Before the celebrations came to New Orleans, the tradition of Mardi Gras started in medieval Europe and made its way to the United States in the early 1700s, according to Mardi Gras New Orleans. Mardi Gras was celebrated with grand balls in the 1740s and it wasn't until almost 100 years later that the parades were incorporated into the celebrations and even then they were fairly simple processions.

Since then, the carnival season has grown even further to include more celebrations over the months leading up to Mardi Gras.

"Just in the greater New Orleans area we list 70 different parades," she said. Each parade is put on by a different "krewe" of people who organize the parade and fund it. The krewe works along with the sanitation and police departments in the area to throw the parade, keep it safe and clean up afterward. Krewes do fundraising through the year and the season to help raise money to pay for things necessary to run the parade.

People also indulge in King Cake throughout the weeks leading up to Mardi Gras, another tradition that's present in the lives of those in New Orleans during carnival season.

» **STUDY QUESTIONS**:
A: According to the Mardi Gras text, how many different parades are listed in the greater New Orleans area?
B: List the three things that, in the Mardi Gras text, the krewe works along with the sanitation and police departments to do.

» **DATASET EXCERPT**:
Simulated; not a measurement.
{"formula": "Ni2Si", "space_group": "Pnma", "property": "thermal expansion", "method": {"name": "the quasi-harmonic approximation to first order (Grüneisen's relation), by finite displacements in r²SCAN", "program": "The DFT code for the forces and stresses, with our own scripts for the phonons and their sums", "known_error": "In our test of r²SCAN on 24 metals, mostly elements, the mean coefficient near 300 K was typically 10% from the measured one, and nine in ten were within 27%, while along an axis r²SCAN and PBEsol differed by up to 7 × 10⁻⁶/K in seven metals, and by 17 in a layered one."}, "notes": ["The phonons are frozen waves at 4 special wavevectors, in supercells of up to 24 atoms, with the crystal pulled and pushed by up to 0.8%.", "The modes and the stiffness are kept as at 0 K, so above 300 K a real crystal's coefficient usually rises further than these do.", "The full quasi-harmonic approximation, which lets the crystal soften as it swells, is no surer than the first order. Here the full approximation takes each frequency as a straight line in the strain. In our test on seven cubic crystals, a fifth to a third of its rise over the first-order value came from that simplification.", "In our test, a finer set of wavevectors typically moved the Grüneisen parameter of a group of modes by under 0.1, but by up to 0.4, and its mean frequency by up to 6%.", "The listed modes are at the volume of 0 K, and their Grüneisen parameters are for pressure from all sides. A single mode's is less sure than a group's, above all at a low frequency.", "In a metal the axes are much less sure than their mean.", "Left out are defects, melting and other changes of phase, and any anharmonicity beyond the modes' shift with strain.", "A mean coefficient is over the directions, and at one temperature unless a range is named. The bulk moduli are Reuss's bound. Those at 0 and 300 K are the static lattice's at those temperatures' volumes, so they have only the softening that comes from swelling. The modes are grouped by frequency, and their Grüneisen parameters are weighted by heat capacity. Those, the thermal pressures and any compliances are at the volume of 0 K with zero-point motion, and the mean coefficient is the thermal pressure over three times the modulus there.", "Wavevectors q are in the reciprocal axes of the conventional cell."], "values": {"mean_linear_expansion_at_300_K_1e-6_per_K": 10.9, "expansion_by_axis_at_300_K_1e-6_per_K": {"a": 11.8, "b": 10.1, "c": 10.9}, "thermal_pressure_by_axis_at_300_K_MPa_per_K": {"a": 6.2, "b": 7.4, "c": 7.3}, "compliances_at_0_K_per_TPa": {"S11": 6.29, "S22": 4.0, "S33": 4.2, "S12": -1.81, "S13": -1.86, "S23": -1.13}, "mean_linear_expansion_by_temperature_1e-6_per_K": {"100 K": 6.0, "200 K": 9.7, "300 K": 10.9, "400 K": 11.4, "500 K": 11.7, "700 K": 11.9, "1000 K": 12.1, "1300 K": 12.1}, "mean_linear_expansion_from_300_to_1000_K_1e-6_per_K": 11.8, "fully_quasi_harmonic_expansion_at_300_K_1e-6_per_K": 11.6, "mean_gruneisen_parameter_at_300_K": 1.93, "mean_frequency_by_third_of_the_modes_cm-1": {"lowest": 138, "middle": 217, "highest": 359}, "gruneisen_parameter_by_third_of_the_modes": {"lowest": 2.3, "middle": 1.9, "highest": 1.6}, "part_of_mean_expansion_by_third_of_the_modes_1e-6_per_K": {"lowest": 4.5, "middle": 3.7, "highest": 2.6}, "thermal_pressure_at_300_K_MPa_per_K": 6.7, "zero_point_swelling_percent_of_volume": 0.57, "volume_at_300_K_Å3_per_atom": 10.78, "density_at_300_K_g_per_cm3": 7.47, "static_bulk_modulus_GPa": 210, "bulk_modulus_at_0_K_GPa": 205, "bulk_modulus_at_300_K_GPa": 199, "heat_capacity_at_constant_pressure_at_300_K_J_per_K_mol_atoms": 22.8, "specific_heat_at_300_K_J_per_g_K": 0.471, "electrons_part_of_heat_capacity_J_per_K_mol_atoms": 0.3, "calculated_wavevectors": [{"at": "q = (0, 0, 1/2)", "percent_of_zone": 25.0, "modes_as_cm-1_and_gruneisen_parameter": [[66, 0.9], [66, 0.9], [69, 2.2], [69, 2.2], [143, 2.1], [143, 2.1], [161, 1.9], [161, 1.9], [161, 2.4], [161, 2.4], [178, 0.91], [178, 0.91], [184, 2.03], [184, 2.03], [193, 1.65], [193, 1.65], [203, 1.54], [203, 1.54], [220, 1.96], [220, 1.96], [223, 2.06], [223, 2.06], [271, 2.41], [271, 2.41], [285, 1.96], [285, 1.96], [312, 1.83], [312, 1.83], [380, 1.37], [380, 1.37], [381, 1.62], [381, 1.62], [388, 1.27], [388, 1.27], [391, 1.73], [391, 1.73]]}, {"at": "q = (1/2, 0, 1/2)", "percent_of_zone": 25.0, "modes_as_cm-1_and_gruneisen_parameter": [[81, 6.5], [81, 6.5], [105, 1.9], [105, 1.9], [137, 2.0], [137, 2.0], [144, 1.9], [144, 1.9], [158, 2.4], [158, 2.4], [173, 2.21], [173, 2.21], [178, 2.15], [178, 2.15], [207, 1.95], [207, 1.95], [215, 2.67], [215, 2.67], [234, 2.09], [234, 2.09], [238, 2.0], [238, 2.0], [238, 2.05], [238, 2.05], [299, 1.55], [299, 1.55], [310, 1.5], [310, 1.5], [381, 1.68], [381, 1.68], [384, 1.35], [384, 1.35], [387, 1.68], [387, 1.68], [394, 1.29], [394, 1.29]]}, {"at": "q = (0, 1/2, 1/2)", "percent_of_zone": 25.0, "modes_as_cm-1_and_gruneisen_parameter": [[138, 1.8], [138, 1.8], [143, 1.7], [143, 1.7], [148, 1.0], [148, 1.0], [151, 1.3], [151, 1.3], [165, 1.4], [165, 1.4], [170, 1.82], [170, 1.82], [172, 1.41], [172, 1.41], [178, 2.16], [178, 2.16], [197, 1.71], [197, 1.71], [227, 2.32], [227, 2.32], [237, 1.41], [237, 1.41], [261, 2.23], [261, 2.23], [287, 1.73], [287, 1.73], [302, 1.99], [302, 1.99], [382, 1.57], [382, 1.57], [383, 1.42], [383, 1.42], [395, 1.77], [395, 1.77], [408, 1.44], [408, 1.44]]}, {"at": "q = (1/2, 1/2, 1/2)", "percent_of_zone": 25.0, "modes_as_cm-1_and_gruneisen_parameter": [[93, 4.7], [93, 4.7], [93, 4.7], [93, 4.7], [145, 1.7], [145, 1.7], [145, 1.7], [145, 1.7], [180, 2.07], [180, 2.07], [180, 2.07], [180, 2.07], [189, 1.95], [189, 1.95], [189, 1.95], [189, 1.95], [218, 2.1], [218, 2.1], [218, 2.1], [218, 2.1], [250, 1.7], [250, 1.7], [250, 1.7], [250, 1.7], [303, 1.63], [303, 1.63], [303, 1.63], [303, 1.63], [386, 1.44], [386, 1.44], [386, 1.44], [386, 1.44], [397, 1.59], [397, 1.59], [397, 1.59], [397, 1.59]]}]}, "measured": ["The measured linear thermal expansion is 13.8 × 10⁻⁶/K, along a, from room temperature to about 1,173 K, by x-ray diffraction, on a powder (Geenen et al., 2016). Expansion usually quickens as a crystal warms, so a value that takes in higher temperatures tends to lie above the one at 300 K. In this crystal's measurements the axes have been renamed where needed, so that a, b and c should be those of about 4.99, 3.72 and 7.06 Å. The papers and the calculated cell may name them otherwise.", "The measured linear thermal expansion is 19.4 × 10⁻⁶/K, along b, from room temperature to about 1,173 K, by x-ray diffraction, on a powder (Geenen et al., 2016). Expansion usually quickens as a crystal warms, so a value that takes in higher temperatures tends to lie above the one at 300 K. In this crystal's measurements the axes have been renamed where needed, so that a, b and c should be those of about 4.99, 3.72 and 7.06 Å. The papers and the calculated cell may name them otherwise.", "The measured linear thermal expansion is 18.4 × 10⁻⁶/K, along c, from room temperature to about 1,173 K, by x-ray diffraction, on a powder (Geenen et al., 2016). Expansion usually quickens as a crystal warms, so a value that takes in higher temperatures tends to lie above the one at 300 K. In this crystal's measurements the axes have been renamed where needed, so that a, b and c should be those of about 4.99, 3.72 and 7.06 Å. The papers and the calculated cell may name them otherwise.", "Measured: bulk modulus 147 GPa (Pbnm, third-order Birch-Murnaghan fit to 75 GPa, X-ray diffraction).", "Measured: bulk modulus 147 GPa (orthorhombic Pbnm, x-ray diffraction).", "Measured: density 7.23 g/cm³ (orthorhombic).", "Measured: density 7.21 g/cm³ (290 K).", "Measured: density 7.2 g/cm³ (290 K).", "Measured: heat capacity 72.57 J/(mol K) (298.15 K).", "Measured: heat capacity 16.8 cal/(mol K) (293 K).", "Measured: heat capacity 16.8 cal/(mol K), or 23.4 J/(K·mol of atoms) (293 K).", "Measured: linear thermal expansion coefficient 16.5 10⁻⁶/K (298 K).", "Measured: linear thermal expansion coefficient 19 10⁻⁶/K.", "Measured: volume 10.92 Å³/atom (diffraction)."], "structure": {"cell": {"a": 4.935, "b": 3.698, "c": 7.006}, "sites": [["Ni", "4c", 0.042, 0.25, 0.2058], ["Ni", "4c", 0.1707, 0.25, 0.56], ["Si", "4c", 0.2102, 0.25, 0.8857]], "relaxed_in": "r²SCAN", "starting_structure": "a measured one from the Crystallography Open Database"}, "ground_state": {"method": "r²SCAN", "program": "dft", "energy_above_hull_meV_per_atom": 0, "magnetic_order": "none"}, "notes_on_the_results": {"notes": ["The wavevectors were chosen by the learned potentials PET-OMAD and PET-MAD, which give 9.7 and 14.8 × 10⁻⁶/K for the mean coefficient, on structures that the potentials relaxed and DFT didn't. To judge by them, this set may miss the mean coefficient by 0.2 × 10⁻⁶/K, and an axis by 1.6.", "No mode at these wavevectors has a negative Grüneisen parameter.", "In DFT the crystal has no imaginary mode at the wavevectors that were calculated for these numbers, near the volume that zero-point motion gives it. The electrons are smeared by 0.25 eV, which can hide an instability that comes from states near the Fermi level. The crystal is stable throughout the zone in the learned potentials PET-OMAD, PET-MAD and PET-OMat, on structures that the potentials relaxed and DFT didn't.", "A separate calculation of its harmonic spectrum, by frozen waves, found no imaginary mode at its own wavevectors."]}, "run_times": {"this_property": ["The learned potential PET-OMAD, relaxation, and quasi-harmonic phonons in supercells (12-atom unit cell): 75 s on 4 vCPUs (Intel Xeon).", "The learned potential PET-MAD, relaxation, and quasi-harmonic phonons in supercells (12-atom unit cell): 1.9 min on 4 vCPUs (Intel Xeon).", "The learned potential PET-OMat, relaxation, and quasi-harmonic phonons in supercells (12-atom unit cell): 72 s on 4 vCPUs (Intel Xeon).", "r²SCAN single point, 28 runs (12 atoms, 490 k-points): 20 to 55 s each on 4 vCPUs (AMD EPYC), summing to 16 min.", "r²SCAN single point, 132 runs (24 atoms): from 18 s to 55 s (both of those: 112 k-points) on 16 vCPUs, summing to 71 min.", "Together these used 20 vCPU-hours."]}}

» **TASK-BY-TASK OUTPUTS**:
A: 70 different parades.

B:
- Throw the parade
- Keep it safe
- Clean up afterward